I’m of two minds when it comes to Tao Lin’s Shoplifting From American Apparel:

1. Lin’s doing something here, but it may be hard to recognize exactly what he’s doing because it feels like it comes from a realist, even documentary, place. Which is something I think I only recognize because he’s documenting what it’s like to be a twenty-something artfuck in a big city, right this minute in history. In the opening scene, Sam is talking on Google chat with what I call an ‘Internet friend.’ This is a person he’s met with in real life, but it wasn’t easy and fluid in an F2F context; they barely talked IRL. But online, they can take great leaps of intimacy, make easy jokes, and have a private friendship where they can talk about anything. At the tail end of the story, Sam encounters another person that he knows from the nebulous online world, and the time they spend together is a mirror for that first digitized interaction. Sam is motivated by a particular eros, a constant desire to come together with others in the hope that something will happen, and his brief stints in police custody (for shoplifting) are incredible by dint of the fact that these experiences are so easily adapted into his life of aimless coming together. It’s as if the men he sits in a cell with are almost (but not quite) objects or props in the perpetual performance that Lin is both observing and creating. The way that Lin refuses to give the reader a sense of depth to Sam and his nearly interchangeable cast of friends and acquaintances is nothing short of phenomenal. This is a story that takes place completely on the surface, where meanings are interchangeable. Drinking iced coffee in the sun is pleasurable, but empty, just like the community service that Sam is sentenced to after his first arrest is something that passes the time, but there is no take away lesson and Sam shoplifts again, is arrested again. This total lack of a sticking quality, this slickness of being and experiencing the world is something that resonates deeply with me, and I can recognize in myself and my circle of friends. You can just say almost any fucked up shit for the sake of it:

“Luis,” said Sam. “What is happening. It’s Saturday.”

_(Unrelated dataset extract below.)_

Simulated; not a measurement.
{"formula": "Sc3Ni8Ga", "space_group": "R3m", "property": "orbital make-up of the electronic states", "method": {"name": "r²SCAN, with Löwdin's projections of the states", "program": "our DFT code", "known_error": "In our tests on 61 crystals, our DFT code and VASP agreed within 0.05 eV on a centre and 1 point on a share nine times in ten, but another choice of orbitals often changes a share by 10 to 60% of itself, and typically moves a centre by 0.1 eV, or by 0.3 for an early metal's d and 0.7 for a metal's p."}, "notes": ["Our DFT code projects the states on free atoms' orbitals, made orthogonal by Löwdin's method, and our own script averages over energy, so counts and shares are approximate.", "A shell's centre is the mean energy of the middle 80% of its filled states, over all its element's atoms, and its marks are the means around their 10% and 90% points. Its count includes its share of the bonds, so a formally empty shell has one too.", "Energies are from the Fermi level, and states are counted down to −12 eV, or −17 for Sc 3d, Ga 4s and Ga 4p. A shell may have gaps between its marks, so its centre is a mean and needn't be a level. Weight in a distant band can pull a mark far out, and the centre too.", "Densities of states are of both spins, and are converged to about 5%, except beside narrow peaks and in dips. Those at the Fermi level are averaged over about 0.1 eV, so beside a steep edge they take in its tail.", "The rest of the states lies in shells that aren't named, such as most elements' outer s, or in no orbital, as between the atoms. Most metals' empty p shells aren't projected on, so their neighbours' counts and shares take in part of that weight.", "The d shell of Sc is wide enough to take in part of the neighbours' states, so its weight in the filled states and at the Fermi level can be too high."], "values": {"filled_shells": {"Sc 3d": {"electrons_per_atom": 2.0, "centre_eV": -2.47, "lower_mark_eV": -4.7, "upper_mark_eV": -0.6}, "Ni 3d": {"electrons_per_atom": 8.9, "centre_eV": -2.09, "lower_mark_eV": -3.6, "upper_mark_eV": -0.7}, "Ga 4s": {"electrons_per_atom": 1.3, "centre_eV": -7.13, "lower_mark_eV": -8.9, "upper_mark_eV": -2.1}, "Ga 4p": {"electrons_per_atom": 2.6, "centre_eV": -3.82, "lower_mark_eV": -6.2, "upper_mark_eV": -1.2}}, "states_at_the_fermi_level_per_eV_per_atom": 0.84, "mean_states_per_eV_per_atom_in_ranges_from_the_fermi_level": {"−1.5 to 0 eV": 1.53, "−0.3 to 0 eV": 0.88, "0 to 0.3 eV": 0.73, "0 to 1.5 eV": 0.74}, "shares_at_the_fermi_level_percent": {"Ni 3d": 61, "Sc 3d": 17, "Ga 4p": 6, "Ga 4s": 1, "the rest": 16}, "states_at_the_fermi_level_per_eV_per_atom_of_its_element": {"Sc 3d": 0.56, "Ni 3d": 0.77, "Ga 4s": 0.063, "Ga 4p": 0.6}}, "structure": {"cell": {"a": 4.794, "c": 23.506}, "sites": [["Sc", "3a", 0, 0, 0], ["Sc", "3a", 0, 0, 0.1281], ["Sc", "3a", 0, 0, 0.5114], ["Ni", "3a", 0, 0, 0.3163], ["Ni", "3a", 0, 0, 0.8164], ["Ni", "9b", 0.1671, 0.8329, 0.3997], ["Ni", "9b", 0.1675, 0.8325, 0.9004], ["Ga", "3a", 0, 0, 0.6344]], "relaxed_in": "r²SCAN", "starting_structure": "a calculated one from the Alexandria database"}, "ground_state": {"method": "r²SCAN", "program": "our DFT code", "energy_above_hull_meV_per_atom": 17, "magnetic_order": "none"}, "notes_on_the_results": {"notes": ["Within 1.5 eV of the Fermi level the density of states, per eV and atom and averaged over about 0.1 eV, is highest (2.99) at −1.15 eV. It stays above half of that from −1.43 to −0.68 eV. Within 1.5 eV of the Fermi level it is lowest (0.37) at +0.65 eV."]}, "run_times": {"this_property": ["Our DFT code, r²SCAN single point with density of states (12 atoms, 9×9×9 k-mesh, 16×16×16 k-mesh for the density of states): 82 s on 16 vCPUs (AMD EPYC)."]}}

“I think we are going insane,” said Luis. “From not being around people. We are starting to go inside ourselves, and play around inside of our own mental illness. That doesn’t make any sense.”

“What should I eat,” said Sam. “I have two choices. Cereal or peanut butter bagel.”

“Cereal,” said Luis.

And it might not matter. Even when Sam’s one time lover Sheila ends up in psychiatric care, it’s just another borderline meaningless thing. The characters often (and I do this too!) verbalize their feelings, especially if the feelings are positive. They say “I feel good.” Or, “I’m feeling really good right now.” As if the feelings themselves are noteworthy, more so than the circumstances that enable those good feelings. Or maybe it’s in part a reaction to the strange intimacies of text based friendships. Either way, it’s both chilling and strangely vindicating to see this aspect of my life presented [without comment] on the page.

2. But does this strange fealty to life, young and shallow artfucky commodified and digitized life, mean that a book like this is a good one? I haven’t read Lin’s other novel, or his poetry, but I like parts of his older blog Reader of Depressing Books. But I hope that Lin’s other books are nothing like this one, in shape or content. Because I would hate to think that there is more than one of these out there, more than one shallow and repetitive (real!) meaningless story about a person who has awkward and vague romantic or sexual relationships, wandering about in parks and libraries day after endless day, thinking about either being FUBAR or absolutely nothing. In a weird way, Shoplifting From American Apparel is one of the best books I’ve read this year because it’s making me think really hard about why I don’t like it. I’ve read it twice, trying to figure these things out. I’m resistant to the idea that art should be basically meaningless and unaffecting, even if some parts of life are, or come to be seen that way. I want this book to be the only one like it in the world, in all of history, because by virtue of that watery singularity, I can manipulate my understanding of what Lin is doing here into something that coheres into significance, and then do the same with all of the aimless and subjectless G-chats and park coffees that have made up so much of my life. But that would be a lie on both accounts. Lin is like the antithesis of the big young 1990s writers, the anti Franzen, the anti Wallace; there is no reaching for depth, no human virtue glinting under the sharp light of meaning saturated prose, nothing sacred to worship or terribly trying to overcome. Things are just things, the world of experience is permeated with a knowing and ultimately neutral vagueness, and we endlessly repeat ourselves, without comment. So maybe the reason I didn’t like it is just that this isn’t the present I wanted back when it was the future. I’d hoped for so much more.